That was different within Christianity. Much like the Jewish synagogues out of which they grew, Christian churches entailed regularly scheduled weekly meetings. Converting to become Christian was not an isolated individualistic affair, a matter of private spirituality. It meant joining the church. The church was not a place – there were no buildings for Christian gatherings until the middle of the third century, so far as we know. Prior to then, and probably for a good while afterward, most churches met in private homes and in outdoor areas such as cemeteries.

Rather than being a place, the church was a community. A tightly-knit community. A community as tightly knit as the nuclear family. In fact, Christians were often encouraged to replace their families with the members of their new community. The founder or leader of the church was a “father”; fellow believers were “brothers” and “sisters” in one big family. Moreover, these were self-consciously communities of mutual love and respect. They provided material support for their needy members. They provided moral support for everyone who came.
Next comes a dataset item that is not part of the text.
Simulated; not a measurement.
{"reaction": "[La(H₂O)₉]³⁺ + NO₃⁻ ⇌ [La(NO₃)(H₂O)₇]²⁺ + 2 H₂O", "what": "Binding of NO₃⁻, to give La(III) with 1 × nitrate, at a net charge of +2", "ligand": {"name": "nitrate", "as_a_neutral_molecule": "HNO₃", "SMILES_without_its_movable_protons,_and_with_its_donors_numbered": "[O-:1][N+]([O-:2])=[O:3]"}, "about": "An equilibrium in water at 25 °C and infinite dilution, of the sort that decides what wet etches, cleans and polishes dissolve and keep in solution. A complex here has one central atom, and is given in its lowest form found, with whatever number of bound waters that has. Ions and ligands are crossed to fill series, so many of these species would really precipitate, polymerise or react further, or form too slowly to be seen, and none of that is considered.", "series": ["Binding of NO₃⁻, to give M(III) with 1 × nitrate, at a net charge of +2", "Binding of L, with a charge of −1, to give La(III) with 1 × L, at a net charge of +2", "Binding of NO₃⁻, to give La(III) with n × nitrate, at a net charge of +3 − n"], "method": {"solvent": "There are two models of the water, both inside a continuum. The fuller one gives each solute 12 explicit outer waters, beyond any that are bound to its centre. The other has no outer waters. The continuum has no hydrogen bonds, and hydrates small or highly charged ions too weakly, so without outer waters a reaction that neutralises charge is often too favourable by many powers of ten.", "structures": "The learned potential OrbMol-v2, with a cheap continuum and corrections from DFT, searched the number of bound waters, the donors, the protons' places, the shape and the conformation. The lowest forms were then relaxed in B3LYP-D4 by PySCF, in C-PCM water with SMD's radii, with def2-SVP on H to F, def2-TZVP on heavier atoms (less the main groups' f functions), and diffuse functions on N, chalcogens and halogens. They were ranked by their free energy in ωB97M-V, the main method, less 8 kJ/mol for each bound water, which is our estimate of its gain from outer waters. The lowest was given outer waters, as were any close second and any likely form with one or two more bound waters, which may last only among outer ones. The lowest of those was then taken, by that method and the potential's vibrations. It's used in every method. The model with no outer waters uses the form from which that cluster was begun, which needn't be its own lowest. Except under its clusters, a species is described below as it is with no outer waters.", "outer_waters": "The learned potential searched about 250 arrangements of the outer waters on that form, and B3LYP-D4 relaxed the whole of the likeliest cluster in which the solute keeps its protons and ligands. Its vibrations are from one-sided differences of DFT's forces, less the potential's estimate of their anharmonic error. A solute X has the chemical potential of X(H₂O)₁₂, less that of (H₂O)₁₂ at a twelfth of the liquid's concentration. One minimum so stands for the liquid's many arrangements. The solute's conformation isn't searched again among the waters, so it may keep an inner hydrogen bond that they would really open. A free ligand, or an ion with only water's ligands, has the mean of up to three independent searches. Any CCSD(T) value with outer waters is ωB97M-V's, plus what CCSD(T) changes in the reaction without them, in which each proton is for this counted as H₃O⁺ less H₂O. There is none if a species has another form among the waters.", "free_energies": "All methods share the terms for nuclear motion: a rigid rotor with B3LYP-D4's unscaled harmonic vibrations, from differences of its forces, with Grimme's free-rotor entropy for modes under about 100 cm⁻¹. Small imaginary wavenumbers, which waters' nearly free turns often give, count as real. The terms include the spin's multiplicity and the symmetry number, which for a complex and its clusters is that of its donors on the nearest ideal polyhedron, halved if it's chiral and its ligand isn't. A linear complex has the whole molecule's, if that is larger. Other forms, conformers and orbital degeneracy aren't counted. Solutes are at 1 mol/L, and water is the pure liquid.", "energies": "Final energies are single points by PySCF, in the def2-TZVPD basis with density fitting, in SMD's continuum of water at 25 °C, with SMD18's radii for Br and I and at least 2 Å for each metal. Elements past Kr have def2's scalar-relativistic core potentials, and there is no other relativity, no spin–orbit coupling and no counterpoise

Such, at least, were the claims of Christians who wrote about the church. Whether all this was entirely true is another question. But numerous scholars have maintained that the obvious attractions of this kind of community would have drawn in outsiders, eager to join for the enormous social benefits. Classical historian E. R. Dodds once claimed that the nature of the Christian community “was a major cause, perhaps the single cause, of the spread of Christianity.”[1]
Support for this view might seem to come from a comment by the late fourth-century Emperor Julian, known to history as “Julian the Apostate” since he abandoned his Christian faith to adopt and promote traditional pagan religions. Julian was the only pagan emperor after Constantine; he ruled for nineteen months from 361-63 CE. He was, in fact, Constantine’s nephew and had been raised in the church. But he rebelled upon taking office and was intent to re-convert the empire to paganism, as we will see more fully in chapter nine.
In one of his letters Julian laments the success of the Christian church and attributes it to the benefactions that Christians bestowed on others, expressing his wish that pagan religions could follow the Christian example of community and communal giving. In this citation he refers to Christians both as “atheists” – since they do not revere the gods – and “Galileans”:
Why do we not observe that it is their benevolence to strangers, their care for the graves of the dead, and the pretended holiness of their lives that have done most to increase atheism? … It is disgraceful that, when no Jew ever has to beg, and the impious Galileans support not only their own poor but ours as well, everyone can see that our people lack aid from us.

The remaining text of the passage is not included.